Your assignment: Nothing but the data below, returned exactly, should appear in the answer.

*** Opening of Records shown ***

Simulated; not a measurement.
{"formula": "NdRh3Si2", "space_group": "Imma", "property": "plasma frequency and Fermi velocity", "method": {"name": "r²SCAN", "program": "Our DFT code and BoltzTraP2 26.3.1", "known_error": "In our tests on 28 metals, its plasma frequencies missed the measured ones by 13% in the median and were mostly too high, most of all in the magnets Fe and FeSn, at 1.7 and 2.6 times the measured."}, "notes": ["BoltzTraP2 interpolated the bands from 497 irreducible k-points. The sums over the Fermi surface are at 300 K, without spin–orbit coupling. The plasma frequency is Drude's, unscreened. All electrons are taken to have one mean free path λ, which isn't calculated. Correlations that make electrons heavier are left out.", "The remaining notes are on the crystal's structure and ground state.", "Nd is calculated as trivalent, with its 4f electrons held in the core, so their moment and levels are left out. Its PAW file is pslibrary's, regenerated with an added f projector that was set by agreement with VASP."], "caution": "The crystal's structure or ground state is in some doubt; see the notes after the results.", "values": {"plasma_frequency_eV": 2.86, "rms_fermi_velocity_1e5_m_per_s": 5.69, "resistivity_times_mean_free_path_1e-16_ohm_m2": 36.0, "lowest_plasma_frequency_eV": 2.18, "highest_plasma_frequency_eV": 3.8, "resistivity_times_mean_free_path_along_best_axis_1e-16_ohm_m2": 22.5, "resistivity_times_mean_free_path_along_worst_axis_1e-16_ohm_m2": 53.7}, "structure": {"cell": {"a": 7.145, "b": 9.707, "c": 5.584}, "sites": [["Nd", "4e", 0, 0.25, 0.712], ["Rh", "4c", 0.25, 0.25, 0.25], ["Rh", "8f", 0.2834, 0, 0], ["Si", "8h", 0, 0.0778, 0.1979]], "relaxed_in": "r²SCAN", "starting_structure": "a calculated one from the Materials Project"}, "ground_state": {"method": "r²SCAN", "program": "our DFT code", "energy_above_hull_meV_per_atom": 0, "magnetic_order_without_4f_moments": "none"}, "notes_on_the_results": {"notes": ["The plasma frequency is 3.80 eV along a, 2.29 along b and 2.18 along c, with a root mean square of 2.86. On their own k-mesh, these sums have 0.16 states per eV and atom at the Fermi level.", "The resistivity times λ is 22.5 × 10⁻¹⁶ Ω m² along a, 49.2 along b and 53.7 along c, with a harmonic mean of 36.0.", "The remaining notes are on the crystal's structure and ground state.", "Learned potentials relaxed some other structures of this formula and put them higher, and DFT didn't calculate them, so one may still be lower."]}, "run_times": {"this_property": ["Our DFT code, r²SCAN single point with band energies, 5 runs (12 atoms, 240 k-points): from 9 s (bands at 89 k-points) to 26 s (bands at 497 k-points) on 16 vCPUs (AMD EPYC), summing to 84 s.", "BoltzTraP2, band interpolation and Boltzmann transport, 3 runs (12 atoms, 4 bands): from 5 s (89 irreducible k-points) to 6 s (497 irreducible k-points) on 4 vCPUs (AMD EPYC), summing to 17 s.", "Together these used 24 vCPU-minutes."]}}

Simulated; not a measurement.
{"formula": "Sc4Pt2AgGa", "space_group": "R-3m", "property": "Bader charges", "method": {"name": "r²SCAN, with Bader's analysis of the density", "program": "our DFT code", "known_error": "In our tests on over 100 crystals, our DFT code's and VASP's mean charges of an element differed by 0.01 e in the median, and by about 0.3 e at most, in perchlorates, where our DFT code's match a calculation with all the electrons."}, "notes": ["A Bader charge is not an oxidation state: in a salt it's usually smaller, and in an alloy it also counts how the atoms share the space.", "Our own script averages the atoms' charges, and gives any maximum of the density on a bond between two like atoms of a non-metal or metalloid to those atoms.", "Electrons between the atoms, as in an electride, count as an atom's unless the density has a maximum there.", "The values leave out spin–orbit coupling."], "structure": {"cell": {"a": 4.7, "c": 23.094}, "sites": [["Sc", "6c", 0, 0, 0.1253], ["Sc", "6c", 0, 0, 0.3756], ["Pt", "6c", 0, 0, 0.2491], ["Ag", "3a", 0, 0, 0], ["Ga", "3b", 0, 0, 0.5]], "relaxed_in": "r²SCAN", "starting_structure": "a calculated one from the Alexandria database"}, "values": {"mean_charges_e": {"Sc": 1.6, "Pt": -2.19, "Ag": -1.03, "Ga": -1.01}, "mean_basin_volumes_Å3": {"Sc": 10.9, "Pt": 29.4, "Ag": 22.9, "Ga": 22.1}}, "ground_state": {"method": "r²SCAN", "program": "our DFT code", "energy_above_hull_meV_per_atom": 33, "magnetic_order": "none"}, "run_times": {"this_property": ["Our DFT code, r²SCAN single point with Bader charges (8 atoms, 784 k-points): 22 s on 4 vCPUs (AMD EPYC)."]}}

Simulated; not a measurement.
{"formula": "Cs2MnI2Cl2", "space_group": "C2/m", "property": "band gap", "method": {"name": "HSE06, without phonons or spin–orbit coupling, but for the values that name the coupling", "program": "dft"}, "notes": ["Whether the gap is direct is judged in the zone of the magnetic cell, which is twice as large as the crystal's primitive cell and folds its bands.", "Excitations within a partly filled d shell can absorb light far below this gap.", "That is with the moments along c, and is only an estimate, since a magnet's band edges may be other states in the two methods.", "The remaining notes are on the crystal's structure and ground state.", "r²SCAN+U+rVV10 can choose the wrong magnetic order, or give one to a crystal that really has none."], "values": {"band_gap_eV": 4.48, "gap_type": "indirect", "least_direct_gap_eV": 4.75, "band_gap_with_spin_orbit_eV": 4.42, "sizes_of_the_largest_moments_within_atomic_spheres_μB": {"Mn": 4.37}}, "structure": {"cell": {"a": 15.063, "b": 4.588, "c": 8.632, "beta": 117.28}, "sites": [["Cs", "4i", 0.1664, 0, 0.6773], ["Mn", "2a", 0, 0, 0], ["I", "4i", 0.4609, 0, 0.7312], ["Cl", "4i", 0.171, 0, 0.0717]], "relaxed_in": "r²SCAN+U+rVV10 (U = 1.7 eV on Mn)", "starting_structure": "a calculated one from the Alexandria database"}, "ground_state": {"method": "r²SCAN+U+rVV10", "program": "dft", "energy_above_hull_meV_per_atom": 71, "band_gap_eV": 3.86, "band_gap_with_spin_orbit_eV": 3.8, "magnetic_order": "antiferromagnetic"}, "notes_on_the_results": {"notes": ["The gap with spin–orbit coupling is HSE06's, less the 0.06 eV that the coupling takes from the gap in r²SCAN+U+rVV10 on this structure."], "on_the_method": {"known_error": "We have no test on such salts of divalent manganese, and in our tests on ten ionic halides without moments, to which it gave 4 to 6 eV, HSE06 was 1.1 to 2.6 eV narrower than the measured band gap."}}, "run_times": {"this_property": ["HSE06 single point with band energies (14 atoms, 12 k-points, bands at 6 k-points, spin-polarised): 45 s on 16 vCPUs (Intel Xeon)."]}}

*** Close of Records shown ***

Task answer:
Simulated; not a measurement.
{"formula": "NdRh3Si2", "space_group": "Imma", "property": "plasma frequency and Fermi velocity", "method": {"name": "r²SCAN", "program": "Our DFT code and BoltzTraP2 26.3.1", "known_error": "In our tests on 28 metals, its plasma frequencies missed the measured ones by 13% in the median and were mostly too high, most of all in the magnets Fe and FeSn, at 1.7 and 2.6 times the measured."}, "notes": ["BoltzTraP2 interpolated the bands from 497 irreducible k-points. The sums over the Fermi surface are at 300 K, without spin–orbit coupling. The plasma frequency is Drude's, unscreened. All electrons are taken to have one mean free path λ, which isn't calculated. Correlations that make electrons heavier are left out.", "The remaining notes are on the crystal's structure and ground state.", "Nd is calculated as trivalent, with its 4f electrons held in the core, so their moment and levels are left out. Its PAW file is pslibrary's, regenerated with an added f projector that was set by agreement with VASP."], "caution": "The crystal's structure or ground state is in some doubt; see the notes after the results.", "values": {"plasma_frequency_eV": 2.86, "rms_fermi_velocity_1e5_m_per_s": 5.69, "resistivity_times_mean_free_path_1e-16_ohm_m2": 36.0, "lowest_plasma_frequency_eV": 2.18, "highest_plasma_frequency_eV": 3.8, "resistivity_times_mean_free_path_along_best_axis_1e-16_ohm_m2": 22.5, "resistivity_times_mean_free_path_along_worst_axis_1e-16_ohm_m2": 53.7}, "structure": {"cell": {"a": 7.145, "b": 9.707, "c": 5.584}, "sites": [["Nd", "4e", 0, 0.25, 0.712], ["Rh", "4c", 0.25, 0.25, 0.25], ["Rh", "8f", 0.2834, 0, 0], ["Si", "8h", 0, 0.0778, 0.1979]], "relaxed_in": "r²SCAN", "starting_structure": "a calculated one from the Materials Project"}, "ground_state": {"method": "r²SCAN", "program": "our DFT code", "energy_above_hull_meV_per_atom": 0, "magnetic_order_without_4f_moments": "none"}, "notes_on_the_results": {"notes": ["The plasma frequency is 3.80 eV along a, 2.29 along b and 2.18 along c, with a root mean square of 2.86. On their own k-mesh, these sums have 0.16 states per eV and atom at the Fermi level.", "The resistivity times λ is 22.5 × 10⁻¹⁶ Ω m² along a, 49.2 along b and 53.7 along c, with a harmonic mean of 36.0.", "The remaining notes are on the crystal's structure and ground state.", "Learned potentials relaxed some other structures of this formula and put them higher, and DFT didn't calculate them, so one may still be lower."]}, "run_times": {"this_property": ["Our DFT code, r²SCAN single point with band energies, 5 runs (12 atoms, 240 k-points): from 9 s (bands at 89 k-points) to 26 s (bands at 497 k-points) on 16 vCPUs (AMD EPYC), summing to 84 s.", "BoltzTraP2, band interpolation and Boltzmann transport, 3 runs (12 atoms, 4 bands): from 5 s (89 irreducible k-points) to 6 s (497 irreducible k-points) on 4 vCPUs (AMD EPYC), summing to 17 s.", "Together these used 24 vCPU-minutes."]}}

Simulated; not a measurement.
{"formula": "Sc4Pt2AgGa", "space_group": "R-3m", "property": "Bader charges", "method": {"name": "r²SCAN, with Bader's analysis of the density", "program": "our DFT code", "known_error": "In our tests on over 100 crystals, our DFT code's and VASP's mean charges of an element differed by 0.01 e in the median, and by about 0.3 e at most, in perchlorates, where our DFT code's match a calculation with all the electrons."}, "notes": ["A Bader charge is not an oxidation state: in a salt it's usually smaller, and in an alloy it also counts how the atoms share the space.", "Our own script averages the atoms' charges, and gives any maximum of the density on a bond between two like atoms of a non-metal or metalloid to those atoms.", "Electrons between the atoms, as in an electride, count as an atom's unless the density has a maximum there.", "The values leave out spin–orbit coupling."], "structure": {"cell": {"a": 4.7, "c": 23.094}, "sites": [["Sc", "6c", 0, 0, 0.1253], ["Sc", "6c", 0, 0, 0.3756], ["Pt", "6c", 0, 0, 0.2491], ["Ag", "3a", 0, 0, 0], ["Ga", "3b", 0, 0, 0.5]], "relaxed_in": "r²SCAN", "starting_structure": "a calculated one from the Alexandria database"}, "values": {"mean_charges_e": {"Sc": 1.6, "Pt": -2.19, "Ag": -1.03, "Ga": -1.01}, "mean_basin_volumes_Å3": {"Sc": 10.9, "Pt": 29.4, "Ag": 22.9, "Ga": 22.1}}, "ground_state": {"method": "r²SCAN", "program": "our DFT code", "energy_above_hull_meV_per_atom": 33, "magnetic_order": "none"}, "run_times": {"this_property": ["Our DFT code, r²SCAN single point with Bader charges (8 atoms, 784 k-points): 22 s on 4 vCPUs (AMD EPYC)."]}}

Simulated; not a measurement.
{"formula": "Cs2MnI2Cl2", "space_group": "C2/m", "property": "band gap", "method": {"name": "HSE06, without phonons or spin–orbit coupling, but for the values that name the coupling", "program": "dft"}, "notes": ["Whether the gap is direct is judged in the zone of the magnetic cell, which is twice as large as the crystal's primitive cell and folds its bands.", "Excitations within a partly filled d shell can absorb light far below this gap.", "That is with the moments along c, and is only an estimate, since a magnet's band edges may be other states in the two methods.", "The remaining notes are on the crystal's structure and ground state.", "r²SCAN+U+rVV10 can choose the wrong magnetic order, or give one to a crystal that really has none."], "values": {"band_gap_eV": 4.48, "gap_type": "indirect", "least_direct_gap_eV": 4.75, "band_gap_with_spin_orbit_eV": 4.42, "sizes_of_the_largest_moments_within_atomic_spheres_μB": {"Mn": 4.37}}, "structure": {"cell": {"a": 15.063, "b": 4.588, "c": 8.632, "beta": 117.28}, "sites": [["Cs", "4i", 0.1664, 0, 0.6773], ["Mn", "2a", 0, 0, 0], ["I", "4i", 0.4609, 0, 0.7312], ["Cl", "4i", 0.171, 0, 0.0717]], "relaxed_in": "r²SCAN+U+rVV10 (U = 1.7 eV on Mn)", "starting_structure": "a calculated one from the Alexandria database"}, "ground_state": {"method": "r²SCAN+U+rVV10", "program": "dft", "energy_above_hull_meV_per_atom": 71, "band_gap_eV": 3.86, "band_gap_with_spin_orbit_eV": 3.8, "magnetic_order": "antiferromagnetic"}, "notes_on_the_results": {"notes": ["The gap with spin–orbit coupling is HSE06's, less the 0.06 eV that the coupling takes from the gap in r²SCAN+U+rVV10 on this structure."], "on_the_method": {"known_error": "We have no test on such salts of divalent manganese, and in our tests on ten ionic halides without moments, to which it gave 4 to 6 eV, HSE06 was 1.1 to 2.6 eV narrower than the measured band gap."}}, "run_times": {"this_property": ["HSE06 single point with band energies (14 atoms, 12 k-points, bands at 6 k-points, spin-polarised): 45 s on 16 vCPUs (Intel Xeon)."]}}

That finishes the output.